Episode 95: Fighting for a Free Missouri - Sydney Norton (On the Bookshelf, Part 5)

Episode Description

If you missed her keynote address at the 66th Missouri Conference on History, don't worry, because Sydney Norton joined host Sean Rost to discuss her new book, Fighting for a Free Missouri: German Immigrants, African Americans, and the Issue of Slavery.

 

Episode Image: Arnold Krekel, date unknown [Mit Feder Und Hammer: The German Experience in St. Louis Collection (S0941), SHSMO]

Banner Image: Bird’s Eye View of St. Louis, Missouri, 1860 [Mit Feder Und Hammer: The German Experience in St. Louis Collection (S0941), SHSMO]

About the Guest

Sydney J. Norton is an independent scholar, translator, and educator in St. Louis.
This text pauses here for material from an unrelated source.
Calculated properties

dolomite-type SrSn(BO3)2 (R-3); r2SCAN+rVV10; magnetic moment 0.0 μ_B/atom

While teaching German at Saint Louis University, she curated "German Immigrant Abolitionists: Fighting for a Free Missouri," an exhibition that opened at the Center for Global Citizenship, and that traveled to the Deutschheim State Historic Site in Hermann. Her research for this project and her close collaboration with colleagues in related fields inspired her recently published collection of essays: Fighting for a Free Missouri: German Immigrants, African Americans, and the Issue of Slavery. Norton earned her doctorate in German literature and cultural studies from the University of Minnesota, Minneapolis. Her publications include books and articles on contemporary German art and literature. Weimar-era performing and visual arts, and the German abolitionist movement in the United States. Norton currently teaches German at St. Louis Community College, Forest Park, and the German School Association of St. Louis. She is on the library staff at Concordia Historical Institute.